Within the entries below, the lines from the one with "GGA-PBEsol gives Ba2VO3H" through the one with "GGA-PBEsol gives Pt5Ni7" are to be set down exactly, both ends kept.
━━━
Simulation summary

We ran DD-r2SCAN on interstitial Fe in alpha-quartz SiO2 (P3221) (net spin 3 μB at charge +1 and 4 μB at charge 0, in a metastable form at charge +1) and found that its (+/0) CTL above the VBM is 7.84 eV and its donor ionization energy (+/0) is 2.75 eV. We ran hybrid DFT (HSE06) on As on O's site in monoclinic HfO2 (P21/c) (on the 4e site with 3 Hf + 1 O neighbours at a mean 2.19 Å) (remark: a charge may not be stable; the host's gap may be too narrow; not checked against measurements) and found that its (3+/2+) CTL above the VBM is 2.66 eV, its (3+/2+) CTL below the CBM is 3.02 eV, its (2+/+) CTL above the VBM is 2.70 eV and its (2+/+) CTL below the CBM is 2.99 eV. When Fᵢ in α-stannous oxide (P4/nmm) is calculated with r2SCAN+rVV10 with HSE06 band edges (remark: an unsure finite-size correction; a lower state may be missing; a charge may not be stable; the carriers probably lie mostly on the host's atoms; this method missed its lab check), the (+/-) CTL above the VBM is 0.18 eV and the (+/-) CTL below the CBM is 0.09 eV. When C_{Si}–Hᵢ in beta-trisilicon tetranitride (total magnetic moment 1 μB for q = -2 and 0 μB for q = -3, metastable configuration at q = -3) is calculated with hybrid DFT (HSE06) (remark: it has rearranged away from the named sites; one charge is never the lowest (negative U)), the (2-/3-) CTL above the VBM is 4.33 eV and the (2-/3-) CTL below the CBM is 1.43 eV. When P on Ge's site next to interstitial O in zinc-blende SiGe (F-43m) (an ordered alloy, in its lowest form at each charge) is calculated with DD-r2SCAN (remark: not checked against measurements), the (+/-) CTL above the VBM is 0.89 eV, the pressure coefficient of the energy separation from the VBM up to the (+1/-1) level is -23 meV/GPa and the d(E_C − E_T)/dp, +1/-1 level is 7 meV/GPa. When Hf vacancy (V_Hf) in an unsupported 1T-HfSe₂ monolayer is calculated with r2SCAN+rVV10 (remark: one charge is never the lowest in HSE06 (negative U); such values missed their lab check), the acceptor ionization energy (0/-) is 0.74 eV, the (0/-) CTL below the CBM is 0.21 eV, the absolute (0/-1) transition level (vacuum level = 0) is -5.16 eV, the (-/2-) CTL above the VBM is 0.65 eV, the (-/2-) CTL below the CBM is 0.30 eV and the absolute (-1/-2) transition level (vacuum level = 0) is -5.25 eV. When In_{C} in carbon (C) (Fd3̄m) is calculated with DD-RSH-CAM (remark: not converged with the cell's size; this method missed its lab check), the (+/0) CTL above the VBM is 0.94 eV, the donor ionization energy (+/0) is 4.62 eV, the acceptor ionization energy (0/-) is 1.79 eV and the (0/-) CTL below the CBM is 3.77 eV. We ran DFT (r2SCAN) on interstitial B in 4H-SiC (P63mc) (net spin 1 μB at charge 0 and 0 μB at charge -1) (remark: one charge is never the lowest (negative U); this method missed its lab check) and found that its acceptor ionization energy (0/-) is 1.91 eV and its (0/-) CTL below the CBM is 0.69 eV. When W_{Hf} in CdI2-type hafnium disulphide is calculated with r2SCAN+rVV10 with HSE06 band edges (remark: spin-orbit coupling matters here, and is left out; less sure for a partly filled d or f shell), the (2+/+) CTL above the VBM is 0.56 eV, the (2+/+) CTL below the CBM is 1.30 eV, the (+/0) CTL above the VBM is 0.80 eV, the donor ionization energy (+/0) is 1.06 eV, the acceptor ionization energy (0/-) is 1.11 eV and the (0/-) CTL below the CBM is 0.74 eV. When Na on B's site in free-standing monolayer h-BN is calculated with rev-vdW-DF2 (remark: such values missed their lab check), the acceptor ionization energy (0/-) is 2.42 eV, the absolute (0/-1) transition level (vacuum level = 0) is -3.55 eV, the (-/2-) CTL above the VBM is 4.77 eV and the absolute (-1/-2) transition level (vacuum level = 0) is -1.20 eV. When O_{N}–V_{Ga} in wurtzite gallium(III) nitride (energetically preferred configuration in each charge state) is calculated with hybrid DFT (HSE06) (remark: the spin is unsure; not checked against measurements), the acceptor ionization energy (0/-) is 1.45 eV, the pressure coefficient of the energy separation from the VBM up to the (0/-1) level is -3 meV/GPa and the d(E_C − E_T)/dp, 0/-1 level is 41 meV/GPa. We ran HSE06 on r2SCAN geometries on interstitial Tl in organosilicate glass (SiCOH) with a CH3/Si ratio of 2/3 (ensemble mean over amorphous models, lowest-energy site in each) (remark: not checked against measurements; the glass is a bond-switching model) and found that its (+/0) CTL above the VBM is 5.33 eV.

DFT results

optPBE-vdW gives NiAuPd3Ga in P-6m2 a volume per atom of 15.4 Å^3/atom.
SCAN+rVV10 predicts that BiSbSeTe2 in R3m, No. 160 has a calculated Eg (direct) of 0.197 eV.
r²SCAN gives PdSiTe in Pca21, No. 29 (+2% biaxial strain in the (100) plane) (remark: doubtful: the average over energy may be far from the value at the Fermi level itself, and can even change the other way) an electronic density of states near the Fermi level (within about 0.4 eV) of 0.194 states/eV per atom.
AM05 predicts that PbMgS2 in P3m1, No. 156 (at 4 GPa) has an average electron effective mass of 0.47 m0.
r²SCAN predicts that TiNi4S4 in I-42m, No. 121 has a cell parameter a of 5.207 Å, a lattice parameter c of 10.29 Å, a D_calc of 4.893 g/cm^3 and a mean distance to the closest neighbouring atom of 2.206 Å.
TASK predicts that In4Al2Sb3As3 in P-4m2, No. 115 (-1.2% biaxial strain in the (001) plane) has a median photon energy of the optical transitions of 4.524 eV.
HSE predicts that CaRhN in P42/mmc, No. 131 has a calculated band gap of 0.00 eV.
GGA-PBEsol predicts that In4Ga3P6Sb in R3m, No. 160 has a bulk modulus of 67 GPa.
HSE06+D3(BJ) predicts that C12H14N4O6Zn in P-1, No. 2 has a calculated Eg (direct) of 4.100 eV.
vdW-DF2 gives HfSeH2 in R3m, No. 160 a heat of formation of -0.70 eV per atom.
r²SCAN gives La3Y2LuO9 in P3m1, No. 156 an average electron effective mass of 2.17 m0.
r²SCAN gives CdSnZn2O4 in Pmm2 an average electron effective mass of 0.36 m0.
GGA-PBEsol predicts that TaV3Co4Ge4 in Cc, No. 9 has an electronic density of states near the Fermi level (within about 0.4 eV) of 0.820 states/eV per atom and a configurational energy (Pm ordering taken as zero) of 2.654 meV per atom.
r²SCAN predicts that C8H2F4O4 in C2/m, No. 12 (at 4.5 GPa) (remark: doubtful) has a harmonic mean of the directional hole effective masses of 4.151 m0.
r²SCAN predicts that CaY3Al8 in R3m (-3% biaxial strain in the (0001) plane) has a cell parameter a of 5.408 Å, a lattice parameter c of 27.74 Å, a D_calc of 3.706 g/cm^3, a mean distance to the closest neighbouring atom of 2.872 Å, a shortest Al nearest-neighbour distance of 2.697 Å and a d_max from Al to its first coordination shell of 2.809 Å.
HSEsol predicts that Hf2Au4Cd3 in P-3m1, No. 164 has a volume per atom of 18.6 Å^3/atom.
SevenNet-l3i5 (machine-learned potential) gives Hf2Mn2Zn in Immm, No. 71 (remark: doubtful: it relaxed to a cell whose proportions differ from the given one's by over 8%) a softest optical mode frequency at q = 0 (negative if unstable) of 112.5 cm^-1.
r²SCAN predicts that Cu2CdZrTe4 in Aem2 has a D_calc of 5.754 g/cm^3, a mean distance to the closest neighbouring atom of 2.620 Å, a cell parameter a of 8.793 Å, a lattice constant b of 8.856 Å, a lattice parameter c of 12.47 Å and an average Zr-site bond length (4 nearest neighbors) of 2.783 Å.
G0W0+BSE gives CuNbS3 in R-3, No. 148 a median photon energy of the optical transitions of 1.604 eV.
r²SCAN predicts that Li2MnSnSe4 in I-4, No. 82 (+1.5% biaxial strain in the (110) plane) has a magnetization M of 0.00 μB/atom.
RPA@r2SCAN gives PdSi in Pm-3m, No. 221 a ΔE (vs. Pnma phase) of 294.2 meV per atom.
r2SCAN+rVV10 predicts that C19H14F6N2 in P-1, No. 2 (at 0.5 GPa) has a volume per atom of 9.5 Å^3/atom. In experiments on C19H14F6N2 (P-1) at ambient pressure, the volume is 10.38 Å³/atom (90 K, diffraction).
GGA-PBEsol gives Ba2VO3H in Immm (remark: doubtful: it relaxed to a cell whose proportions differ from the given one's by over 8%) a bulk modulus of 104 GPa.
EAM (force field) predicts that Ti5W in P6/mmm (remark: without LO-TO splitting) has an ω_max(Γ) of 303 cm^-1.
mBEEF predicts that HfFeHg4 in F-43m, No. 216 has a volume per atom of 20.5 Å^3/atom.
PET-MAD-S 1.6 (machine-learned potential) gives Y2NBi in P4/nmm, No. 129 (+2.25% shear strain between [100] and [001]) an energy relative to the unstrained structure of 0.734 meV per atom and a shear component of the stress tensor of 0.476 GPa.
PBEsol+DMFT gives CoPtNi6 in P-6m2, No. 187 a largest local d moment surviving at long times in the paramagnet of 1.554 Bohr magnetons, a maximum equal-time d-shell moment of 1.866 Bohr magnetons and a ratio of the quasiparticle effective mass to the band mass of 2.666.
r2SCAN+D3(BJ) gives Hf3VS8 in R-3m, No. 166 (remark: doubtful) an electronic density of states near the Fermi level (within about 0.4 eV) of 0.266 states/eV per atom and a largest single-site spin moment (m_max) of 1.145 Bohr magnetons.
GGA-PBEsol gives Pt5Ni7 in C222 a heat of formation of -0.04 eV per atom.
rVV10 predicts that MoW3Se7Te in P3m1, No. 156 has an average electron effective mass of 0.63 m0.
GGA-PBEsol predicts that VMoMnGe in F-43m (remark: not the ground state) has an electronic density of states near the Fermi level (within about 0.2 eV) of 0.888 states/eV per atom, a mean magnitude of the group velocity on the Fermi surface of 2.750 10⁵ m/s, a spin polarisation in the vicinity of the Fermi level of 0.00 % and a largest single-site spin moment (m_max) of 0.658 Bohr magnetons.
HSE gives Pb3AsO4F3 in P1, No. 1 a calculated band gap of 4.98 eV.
━━━
• TASK SOLUTION:
GGA-PBEsol gives Ba2VO3H in Immm (remark: doubtful: it relaxed to a cell whose proportions differ from the given one's by over 8%) a bulk modulus of 104 GPa.
EAM (force field) predicts that Ti5W in P6/mmm (remark: without LO-TO splitting) has an ω_max(Γ) of 303 cm^-1.
mBEEF predicts that HfFeHg4 in F-43m, No. 216 has a volume per atom of 20.5 Å^3/atom.
PET-MAD-S 1.6 (machine-learned potential) gives Y2NBi in P4/nmm, No. 129 (+2.25% shear strain between [100] and [001]) an energy relative to the unstrained structure of 0.734 meV per atom and a shear component of the stress tensor of 0.476 GPa.
PBEsol+DMFT gives CoPtNi6 in P-6m2, No. 187 a largest local d moment surviving at long times in the paramagnet of 1.554 Bohr magnetons, a maximum equal-time d-shell moment of 1.866 Bohr magnetons and a ratio of the quasiparticle effective mass to the band mass of 2.666.
r2SCAN+D3(BJ) gives Hf3VS8 in R-3m, No. 166 (remark: doubtful) an electronic density of states near the Fermi level (within about 0.4 eV) of 0.266 states/eV per atom and a largest single-site spin moment (m_max) of 1.145 Bohr magnetons.
GGA-PBEsol gives Pt5Ni7 in C222 a heat of formation of -0.04 eV per atom.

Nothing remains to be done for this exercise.